Activity:
Set down exactly the lines below, starting at the one that contains "DFT (PBEsol) run on HfTiZr2Te8, sheet" and ending at the one that contains "SevenNet-0 (machine-learned potential) run on Pt₃NiSi₄", with both of those lines included and nothing else.

[Collected data entries]
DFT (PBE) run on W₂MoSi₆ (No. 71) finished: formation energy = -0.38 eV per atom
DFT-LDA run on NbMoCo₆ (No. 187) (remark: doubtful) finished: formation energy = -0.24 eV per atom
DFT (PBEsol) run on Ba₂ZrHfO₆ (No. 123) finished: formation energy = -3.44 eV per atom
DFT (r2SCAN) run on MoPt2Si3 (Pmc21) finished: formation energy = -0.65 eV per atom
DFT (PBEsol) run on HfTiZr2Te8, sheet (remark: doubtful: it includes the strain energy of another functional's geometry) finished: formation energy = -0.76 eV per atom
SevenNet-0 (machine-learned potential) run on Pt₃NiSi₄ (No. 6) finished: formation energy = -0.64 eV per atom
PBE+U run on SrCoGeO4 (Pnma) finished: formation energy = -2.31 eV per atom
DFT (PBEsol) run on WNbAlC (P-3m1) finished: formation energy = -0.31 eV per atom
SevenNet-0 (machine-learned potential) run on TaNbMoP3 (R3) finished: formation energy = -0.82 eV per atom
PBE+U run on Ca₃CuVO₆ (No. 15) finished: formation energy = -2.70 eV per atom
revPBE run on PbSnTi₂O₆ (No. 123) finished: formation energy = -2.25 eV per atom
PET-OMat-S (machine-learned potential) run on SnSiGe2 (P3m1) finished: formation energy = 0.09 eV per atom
...
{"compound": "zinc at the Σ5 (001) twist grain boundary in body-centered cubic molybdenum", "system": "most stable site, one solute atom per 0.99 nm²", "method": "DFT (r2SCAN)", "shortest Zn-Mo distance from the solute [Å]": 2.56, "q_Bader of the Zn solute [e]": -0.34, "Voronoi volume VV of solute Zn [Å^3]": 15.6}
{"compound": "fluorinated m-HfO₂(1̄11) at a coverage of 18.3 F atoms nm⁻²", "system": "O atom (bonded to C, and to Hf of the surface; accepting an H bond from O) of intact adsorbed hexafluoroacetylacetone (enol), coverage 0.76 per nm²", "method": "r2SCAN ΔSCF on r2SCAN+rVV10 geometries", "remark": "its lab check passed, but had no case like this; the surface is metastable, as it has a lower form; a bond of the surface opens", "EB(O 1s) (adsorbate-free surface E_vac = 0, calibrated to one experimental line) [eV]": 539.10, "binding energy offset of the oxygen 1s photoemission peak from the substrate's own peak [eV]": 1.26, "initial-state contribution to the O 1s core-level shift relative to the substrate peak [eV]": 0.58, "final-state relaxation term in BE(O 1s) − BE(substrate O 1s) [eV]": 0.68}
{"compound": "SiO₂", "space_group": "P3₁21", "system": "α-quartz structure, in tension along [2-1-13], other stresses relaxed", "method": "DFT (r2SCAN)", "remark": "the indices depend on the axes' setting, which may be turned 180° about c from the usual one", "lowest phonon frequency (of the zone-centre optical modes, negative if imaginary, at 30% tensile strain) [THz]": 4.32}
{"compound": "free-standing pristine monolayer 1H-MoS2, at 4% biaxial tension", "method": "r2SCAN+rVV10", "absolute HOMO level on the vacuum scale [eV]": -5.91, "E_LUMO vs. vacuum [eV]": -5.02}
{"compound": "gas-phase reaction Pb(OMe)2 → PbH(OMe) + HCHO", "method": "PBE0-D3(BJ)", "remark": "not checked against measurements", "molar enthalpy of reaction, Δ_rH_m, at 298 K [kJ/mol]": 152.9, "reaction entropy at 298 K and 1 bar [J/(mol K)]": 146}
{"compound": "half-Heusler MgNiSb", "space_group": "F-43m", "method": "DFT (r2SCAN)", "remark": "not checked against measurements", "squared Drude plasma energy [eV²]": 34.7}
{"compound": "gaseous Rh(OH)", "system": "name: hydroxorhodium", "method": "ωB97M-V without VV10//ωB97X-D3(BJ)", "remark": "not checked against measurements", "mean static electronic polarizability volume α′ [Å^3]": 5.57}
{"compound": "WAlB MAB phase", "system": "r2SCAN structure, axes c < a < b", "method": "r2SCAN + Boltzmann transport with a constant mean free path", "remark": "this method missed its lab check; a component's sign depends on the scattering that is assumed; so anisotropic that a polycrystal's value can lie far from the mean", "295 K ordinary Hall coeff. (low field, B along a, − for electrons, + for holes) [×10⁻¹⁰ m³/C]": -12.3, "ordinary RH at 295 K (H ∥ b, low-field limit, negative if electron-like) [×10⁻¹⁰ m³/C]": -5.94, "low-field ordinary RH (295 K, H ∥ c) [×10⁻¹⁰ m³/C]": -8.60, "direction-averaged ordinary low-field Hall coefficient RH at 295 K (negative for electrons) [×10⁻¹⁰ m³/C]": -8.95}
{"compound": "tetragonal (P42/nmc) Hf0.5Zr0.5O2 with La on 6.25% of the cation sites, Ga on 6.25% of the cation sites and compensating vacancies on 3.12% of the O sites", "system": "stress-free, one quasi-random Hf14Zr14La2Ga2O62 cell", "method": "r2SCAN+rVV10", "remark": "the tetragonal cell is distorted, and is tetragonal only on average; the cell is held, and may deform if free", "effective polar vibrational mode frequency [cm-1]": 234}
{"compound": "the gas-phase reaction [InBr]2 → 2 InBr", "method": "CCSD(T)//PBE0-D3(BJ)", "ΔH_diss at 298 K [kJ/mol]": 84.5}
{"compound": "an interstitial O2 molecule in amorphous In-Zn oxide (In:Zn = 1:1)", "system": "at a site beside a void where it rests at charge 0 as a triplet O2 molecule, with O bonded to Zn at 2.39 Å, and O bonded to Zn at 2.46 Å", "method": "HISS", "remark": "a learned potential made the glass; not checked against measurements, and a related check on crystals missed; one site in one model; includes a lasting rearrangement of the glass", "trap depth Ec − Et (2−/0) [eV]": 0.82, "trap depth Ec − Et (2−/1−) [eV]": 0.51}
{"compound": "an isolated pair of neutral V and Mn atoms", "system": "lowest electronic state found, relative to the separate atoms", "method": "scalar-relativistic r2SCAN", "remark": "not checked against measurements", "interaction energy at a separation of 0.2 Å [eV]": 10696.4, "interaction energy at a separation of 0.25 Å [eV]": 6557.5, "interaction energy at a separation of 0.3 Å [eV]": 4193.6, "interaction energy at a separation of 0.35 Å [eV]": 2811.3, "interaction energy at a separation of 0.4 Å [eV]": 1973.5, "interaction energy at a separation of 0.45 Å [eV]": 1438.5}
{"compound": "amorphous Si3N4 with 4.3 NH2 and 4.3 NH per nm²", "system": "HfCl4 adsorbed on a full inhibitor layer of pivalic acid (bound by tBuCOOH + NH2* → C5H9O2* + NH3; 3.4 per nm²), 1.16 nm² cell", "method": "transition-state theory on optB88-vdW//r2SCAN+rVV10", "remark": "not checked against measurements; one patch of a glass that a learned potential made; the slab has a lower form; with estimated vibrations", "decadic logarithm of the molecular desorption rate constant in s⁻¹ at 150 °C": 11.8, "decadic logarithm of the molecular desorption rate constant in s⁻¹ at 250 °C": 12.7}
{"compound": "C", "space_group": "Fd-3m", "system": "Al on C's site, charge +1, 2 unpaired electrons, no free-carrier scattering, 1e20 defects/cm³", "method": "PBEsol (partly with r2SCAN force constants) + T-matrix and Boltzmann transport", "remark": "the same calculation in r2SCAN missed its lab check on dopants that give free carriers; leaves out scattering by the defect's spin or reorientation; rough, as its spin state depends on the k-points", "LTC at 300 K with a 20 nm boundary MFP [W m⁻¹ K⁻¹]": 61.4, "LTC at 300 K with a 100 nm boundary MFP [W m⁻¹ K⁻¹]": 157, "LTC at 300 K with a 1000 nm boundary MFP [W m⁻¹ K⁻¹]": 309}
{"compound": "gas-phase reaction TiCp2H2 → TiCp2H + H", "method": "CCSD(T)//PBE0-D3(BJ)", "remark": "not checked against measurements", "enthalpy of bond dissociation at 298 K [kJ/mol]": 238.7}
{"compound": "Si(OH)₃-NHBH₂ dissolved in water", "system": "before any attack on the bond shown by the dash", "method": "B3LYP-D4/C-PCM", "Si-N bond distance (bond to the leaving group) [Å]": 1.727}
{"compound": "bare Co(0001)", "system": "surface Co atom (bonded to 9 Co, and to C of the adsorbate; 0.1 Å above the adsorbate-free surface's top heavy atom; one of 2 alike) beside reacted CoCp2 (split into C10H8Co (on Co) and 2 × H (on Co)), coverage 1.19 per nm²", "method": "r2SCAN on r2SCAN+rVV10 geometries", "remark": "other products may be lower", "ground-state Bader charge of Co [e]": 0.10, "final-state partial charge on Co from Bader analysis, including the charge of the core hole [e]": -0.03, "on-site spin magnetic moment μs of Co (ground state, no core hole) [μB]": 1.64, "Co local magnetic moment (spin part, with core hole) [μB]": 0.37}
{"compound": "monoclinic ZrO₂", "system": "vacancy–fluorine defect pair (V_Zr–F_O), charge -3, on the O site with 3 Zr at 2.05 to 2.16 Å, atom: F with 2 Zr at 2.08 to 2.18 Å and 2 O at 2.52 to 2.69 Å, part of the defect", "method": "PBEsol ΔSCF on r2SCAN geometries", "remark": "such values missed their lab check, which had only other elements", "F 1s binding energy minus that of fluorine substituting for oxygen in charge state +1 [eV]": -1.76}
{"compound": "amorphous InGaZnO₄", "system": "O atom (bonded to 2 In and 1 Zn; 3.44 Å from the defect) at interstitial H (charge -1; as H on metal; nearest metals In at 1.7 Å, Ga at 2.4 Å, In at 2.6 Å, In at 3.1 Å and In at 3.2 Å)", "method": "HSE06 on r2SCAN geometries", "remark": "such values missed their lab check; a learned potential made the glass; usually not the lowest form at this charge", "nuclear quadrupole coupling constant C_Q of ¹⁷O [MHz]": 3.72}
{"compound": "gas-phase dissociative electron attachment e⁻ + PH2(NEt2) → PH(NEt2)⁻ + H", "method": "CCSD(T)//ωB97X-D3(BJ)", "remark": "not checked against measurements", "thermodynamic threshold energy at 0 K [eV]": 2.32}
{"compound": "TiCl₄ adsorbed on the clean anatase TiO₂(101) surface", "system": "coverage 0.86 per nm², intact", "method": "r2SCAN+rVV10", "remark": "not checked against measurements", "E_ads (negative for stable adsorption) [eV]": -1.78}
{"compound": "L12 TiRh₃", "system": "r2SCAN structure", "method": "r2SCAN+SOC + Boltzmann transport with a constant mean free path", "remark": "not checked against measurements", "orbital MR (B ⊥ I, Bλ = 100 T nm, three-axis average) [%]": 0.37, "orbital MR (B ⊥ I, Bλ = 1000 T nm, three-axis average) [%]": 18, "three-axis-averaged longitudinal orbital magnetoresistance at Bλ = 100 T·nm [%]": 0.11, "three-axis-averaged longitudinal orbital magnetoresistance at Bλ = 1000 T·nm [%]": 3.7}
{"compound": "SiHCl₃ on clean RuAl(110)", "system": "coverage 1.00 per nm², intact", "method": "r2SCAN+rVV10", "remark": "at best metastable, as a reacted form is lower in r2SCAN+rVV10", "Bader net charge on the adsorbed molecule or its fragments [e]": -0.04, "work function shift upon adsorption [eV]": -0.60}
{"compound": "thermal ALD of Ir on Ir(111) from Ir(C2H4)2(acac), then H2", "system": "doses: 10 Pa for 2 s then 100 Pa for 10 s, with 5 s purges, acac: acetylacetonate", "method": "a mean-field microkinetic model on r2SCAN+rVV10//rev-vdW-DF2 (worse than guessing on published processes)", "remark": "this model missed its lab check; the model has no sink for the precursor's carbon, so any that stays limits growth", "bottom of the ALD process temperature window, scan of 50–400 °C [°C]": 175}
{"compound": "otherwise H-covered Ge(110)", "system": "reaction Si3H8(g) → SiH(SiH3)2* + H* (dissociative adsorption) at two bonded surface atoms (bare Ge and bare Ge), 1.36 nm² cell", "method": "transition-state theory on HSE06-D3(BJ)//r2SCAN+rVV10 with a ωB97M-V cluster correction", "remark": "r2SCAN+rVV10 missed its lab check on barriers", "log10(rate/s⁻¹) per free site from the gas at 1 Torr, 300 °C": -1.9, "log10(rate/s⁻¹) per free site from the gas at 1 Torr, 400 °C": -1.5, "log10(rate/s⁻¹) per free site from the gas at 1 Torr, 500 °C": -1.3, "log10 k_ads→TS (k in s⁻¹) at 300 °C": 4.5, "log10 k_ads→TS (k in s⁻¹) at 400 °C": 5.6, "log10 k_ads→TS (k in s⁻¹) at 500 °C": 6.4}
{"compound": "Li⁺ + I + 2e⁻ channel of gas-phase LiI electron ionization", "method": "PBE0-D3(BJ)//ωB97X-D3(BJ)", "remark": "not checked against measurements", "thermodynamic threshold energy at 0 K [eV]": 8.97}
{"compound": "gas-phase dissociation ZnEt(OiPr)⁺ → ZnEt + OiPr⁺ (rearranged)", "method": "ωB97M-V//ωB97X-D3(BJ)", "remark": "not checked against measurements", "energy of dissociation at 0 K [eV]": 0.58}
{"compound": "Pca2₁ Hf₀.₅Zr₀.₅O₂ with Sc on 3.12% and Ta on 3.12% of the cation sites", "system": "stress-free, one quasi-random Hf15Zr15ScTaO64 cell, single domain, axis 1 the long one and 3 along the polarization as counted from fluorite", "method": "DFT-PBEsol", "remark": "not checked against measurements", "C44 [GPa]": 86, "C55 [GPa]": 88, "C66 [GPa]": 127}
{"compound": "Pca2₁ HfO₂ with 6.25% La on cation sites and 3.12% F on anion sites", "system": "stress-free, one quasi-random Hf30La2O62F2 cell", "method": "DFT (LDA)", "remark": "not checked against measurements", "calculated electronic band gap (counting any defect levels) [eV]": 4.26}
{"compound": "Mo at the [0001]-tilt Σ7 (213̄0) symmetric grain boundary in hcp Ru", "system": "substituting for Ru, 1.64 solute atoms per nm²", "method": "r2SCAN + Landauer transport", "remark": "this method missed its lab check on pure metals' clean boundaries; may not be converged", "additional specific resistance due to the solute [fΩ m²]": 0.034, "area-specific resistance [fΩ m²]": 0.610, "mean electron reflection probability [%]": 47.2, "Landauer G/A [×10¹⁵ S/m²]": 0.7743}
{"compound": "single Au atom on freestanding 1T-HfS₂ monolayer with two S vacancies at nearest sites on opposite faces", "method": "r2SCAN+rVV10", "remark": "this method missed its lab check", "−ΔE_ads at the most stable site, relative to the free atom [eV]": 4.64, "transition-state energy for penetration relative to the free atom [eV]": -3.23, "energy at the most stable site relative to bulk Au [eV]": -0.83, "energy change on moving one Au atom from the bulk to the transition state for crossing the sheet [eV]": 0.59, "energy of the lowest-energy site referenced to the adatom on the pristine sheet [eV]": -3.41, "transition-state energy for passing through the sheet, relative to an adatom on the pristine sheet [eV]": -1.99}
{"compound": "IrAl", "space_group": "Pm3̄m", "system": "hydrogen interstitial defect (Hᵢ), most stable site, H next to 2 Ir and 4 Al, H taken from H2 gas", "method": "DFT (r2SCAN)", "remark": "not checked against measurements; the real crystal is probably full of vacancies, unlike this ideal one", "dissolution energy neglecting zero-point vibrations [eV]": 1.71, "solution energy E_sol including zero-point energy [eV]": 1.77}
---
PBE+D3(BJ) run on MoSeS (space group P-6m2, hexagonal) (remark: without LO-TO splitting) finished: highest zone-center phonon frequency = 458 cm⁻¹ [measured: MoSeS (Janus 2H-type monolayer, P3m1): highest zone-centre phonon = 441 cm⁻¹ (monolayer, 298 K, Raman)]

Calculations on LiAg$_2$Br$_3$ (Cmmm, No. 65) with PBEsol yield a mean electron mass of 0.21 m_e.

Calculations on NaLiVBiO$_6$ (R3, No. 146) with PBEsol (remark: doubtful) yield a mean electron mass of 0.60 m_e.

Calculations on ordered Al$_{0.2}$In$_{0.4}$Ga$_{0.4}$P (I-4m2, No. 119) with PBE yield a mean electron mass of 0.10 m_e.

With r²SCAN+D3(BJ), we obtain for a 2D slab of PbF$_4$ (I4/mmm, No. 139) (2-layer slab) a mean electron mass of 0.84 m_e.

Exercise response:
DFT (PBEsol) run on HfTiZr2Te8, sheet (remark: doubtful: it includes the strain energy of another functional's geometry) finished: formation energy = -0.76 eV per atom
SevenNet-0 (machine-learned potential) run on Pt₃NiSi₄ (No. 6) finished: formation energy = -0.64 eV per atom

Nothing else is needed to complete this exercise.